If the old saying, "home is where the heart is" is true, then George Washington's Mount Vernon estate in Virginia is certainly where his heart could be found.
Originally built in 1757 (upon the foundations of an earlier farmhouse) Mount Vernon is beautifully situated on a bluff overlooking the Potomac River. It was given the name Mount Vernon by Washington's older half-brother Lawrence in honor of British Admiral Edward Vernon.

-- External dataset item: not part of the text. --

{"pure": 360, "with_defects": 800}}, "mean_scattering_rates_of_phonons_at_300_K_per_ns": {"1 THz": {"by_the_defects": 0.052, "by_their_bonds_alone": 0.048, "in_the_pure_crystal": 1.2}, "1.5 THz": {"by_the_defects": 0.31, "by_their_bonds_alone": 0.28, "in_the_pure_crystal": 2.2}, "2 THz": {"by_the_defects": 1.3, "by_their_bonds_alone": 1.1, "in_the_pure_crystal": 3.8}, "3 THz": {"by_the_defects": 18, "by_their_bonds_alone": 13, "in_the_pure_crystal": 12}, "4 THz": {"by_the_defects": 84, "by_their_bonds_alone": 62, "in_the_pure_crystal": 30}, "6 THz": {"by_the_defects": 44, "by_their_bonds_alone": 38, "in_the_pure_crystal": 27}}}, "resonance": {"frequency_THz": 3.6}, "the_guest's_neighbours": [{"to": "1 N", "distance_Å": 1.36, "stretching_constant_eV_per_Å2": 33.6}, {"to": "2 Ga", "distance_Å": 1.94, "stretching_constant_eV_per_Å2": 6.5}], "principal_stiffnesses_against_moving_that_atom_alone_eV_per_Å2": {"O": [2.8, 17.0, 41.8]}}, "HSE06": {"mean_conductivity_at_300_K_without_free_carriers_W_per_m_K": {"pure": 239, "1e17 per cm³": 238, "1e18 per cm³": 236, "1e19 per cm³": 217, "1e20 per cm³": 141, "1e21 per cm³": 60.6}, "defects_per_cm3_that_lower_it_by": {"a tenth": 1.1e+19, "half": 1.7e+20}, "with_1e20_defects_per_cm3": {"fall_at_300_K_percent": 41, "added_thermal_resistivity_at_300_K_m_K_per_kW": 2.9, "conductivity_at_300_K_with_part_of_the_scattering_W_per_m_K": {"the change of the bonds alone, as if the guest had no mass": 150}, "other_conductivities_W_per_m_K": {"across c, at 300 K": {"pure": 241, "with_defects": 144}, "along c, at 300 K": {"pure": 233, "with_defects": 136}, "at 200 K": {"pure": 401, "with_defects": 215}, "at 400 K": {"pure": 169, "with_defects": 108}, "at 600 K": {"pure": 105, "with_defects": 74.8}, "with boundaries that limit free paths to 20 nm, at 300 K": {"pure": 21.4, "with_defects": 16.9}, "with boundaries that limit free paths to 100 nm, at 300 K": {"pure": 60.8, "with_defects": 38.3}, "with boundaries that limit free paths to 1000 nm, at 300 K": {"pure": 144, "with_defects": 76.7}}, "below_which_half_of_the_heat_is_carried_by_relaxation_times_at_300_K": {"frequency_THz": {"pure": 3.3, "with_defects": 2.2}, "free_path_nm": {"pure": 390, "with_defects": 870}}, "mean_scattering_rates_of_phonons_at_300_K_per_ns": {"1 THz": {"by_the_defects": 0.045, "by_their_bonds_alone": 0.042, "in_the_pure_crystal": 1.2}, "1.5 THz": {"by_the_defects": 0.27, "by_their_bonds_alone": 0.25, "in_the_pure_crystal": 2.2}, "2 THz": {"by_the_defects": 1.1, "by_their_bonds_alone": 0.96, "in_the_pure_crystal": 3.8}, "3 THz": {"by_the_defects": 13, "by_their_bonds_alone": 9.9, "in_the_pure_crystal": 12}, "4 THz": {"by_the_defects": 81, "by_their_bonds_alone": 56, "in_the_pure_crystal": 30}, "6 THz": {"by_the_defects": 45, "by_their_bonds_alone": 40, "in_the_pure_crystal": 29}}}, "resonance": {"frequency_THz": 3.7}, "the_guest's_neighbours": [{"to": "1 N", "distance_Å": 1.34, "stretching_constant_eV_per_Å2": 40.1}, {"to": "1 Ga", "distance_Å": 1.93, "stretching_constant_eV_per_Å2": 6.2}, {"to": "1 Ga", "distance_Å": 1.94, "stretching_constant_eV_per_Å2": 5.8}], "principal_stiffnesses_against_moving_that_atom_alone_eV_per_Å2": {"O": [3.0, 15.6, 47.3]}}, "PBEsol": {"mean_conductivity_at_300_K_without_free_carriers_W_per_m_K": {"pure": 224, "1e17 per cm³": 224, "1e18 per cm³": 221, "1e19 per cm³": 199, "1e20 per cm³": 121, "1e21 per cm³": 48.6}, "defects_per_cm3_that_lower_it_by": {"a tenth": 8.7e+18, "half": 1.2e+20}, "with_1e20_defects_per_cm3": {"fall_at_300_K_percent": 46, "added_thermal_resistivity_at_300_K_m_K_per_kW": 3.8, "conductivity_at_300_K_with_part_of_the_scattering_W_per_m_K": {"the change of the bonds alone, as if the guest had no mass": 129}, "other_conductivities_W_per_m_K": {"across c, at 300 K": {"pure": 225, "with_defects": 123}, "along c, at 300 K": {"pure": 223, "with_defects": 117}, "at 200 K": {"pure": 376, "with_defects": 180}, "at 400 K": {"pure": 159, "with_defects": 93.8}, "at 600 K": {"pure": 98.0, "with_defects": 65.8}, "with boundaries that limit free paths to 20 nm, at 300 K": {"pure": 20.6, "with_defects": 16.0}, "with boundaries that limit free paths to 100 nm, at 300 K": {"pure": 58.6, "with_defects": 35.0}, "with boundaries that limit free paths to 1000 nm, at 300 K": {"pure": 138, "with_defects": 67.1}}, "below_which_half_of_the_heat_is_carried_by_relaxation_times_at_300_K": {"frequency_THz": {"pure": 3.3, "with_defects": 2.0}, "free_path_nm": {"pure": 350, "with_defects": 800}}, "mean_scattering_rates_of_phonons_at_300_K_per_ns": {"1 THz": {"by_the_defects": 0.072, "by_their_bonds_alone": 0.067, "in_the_pure_crystal": 1.2}, "1.5 THz": {"by_the_defects": 0.45, "by_their_bonds_alone": 0.4, "in_the_pure_crystal":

The mansion and the surrounding outbuildings were extensively renovated throughout Washington's life. Through inheritance, purchase and his marriage to the widower Martha Custis, George Washington eventually became the proprietor of five farms comprising some 8,000 acres of land. Washington spent much of his life overseeing all aspects of the management of his property, determining what crops to grow, hiring artisans and managers, landscaping and later in life, deciding to have a grist mill and distillery built.
Called away to serve his country in the American Revolution (1775-1783) and as the nations first President (1789-1797) Washington gratefully returned to Mount Vernon and spent his last years there. He died on December 14, 1799 after a brief illness and is buried in the family tomb on the estate alongside his wife Martha.
After his death Mount Vernon was not as ably managed and over time the mansion itself fell into disrepair and much of the property was sold off or given to family members. By the 1850's Mount Vernon was desperately in need of new ownership. The property was offered for sale to both the Federal government and the State of Virginia, both of whom declined.
Ann Pamela Cunningham of South Carolina subsequently founded the Mount Vernon Ladies Association in 1853 and in 1858 the Association purchased Mount Vernon, along with 200 acres, from George Washington's heirs. Mount Vernon was given much needed repairs and was first opened to the public in 1860. Since that time George Washington's Mount Vernon has been owned and operated by the Mount Vernon Ladies Association as a non-profit organization operating under the public trust.
Mount Vernon is open to the public 365 days of the year and in addition to tours of the mansion and the grounds, there are shops, a food court, restaurant, a visitors center and museum. Parking is free.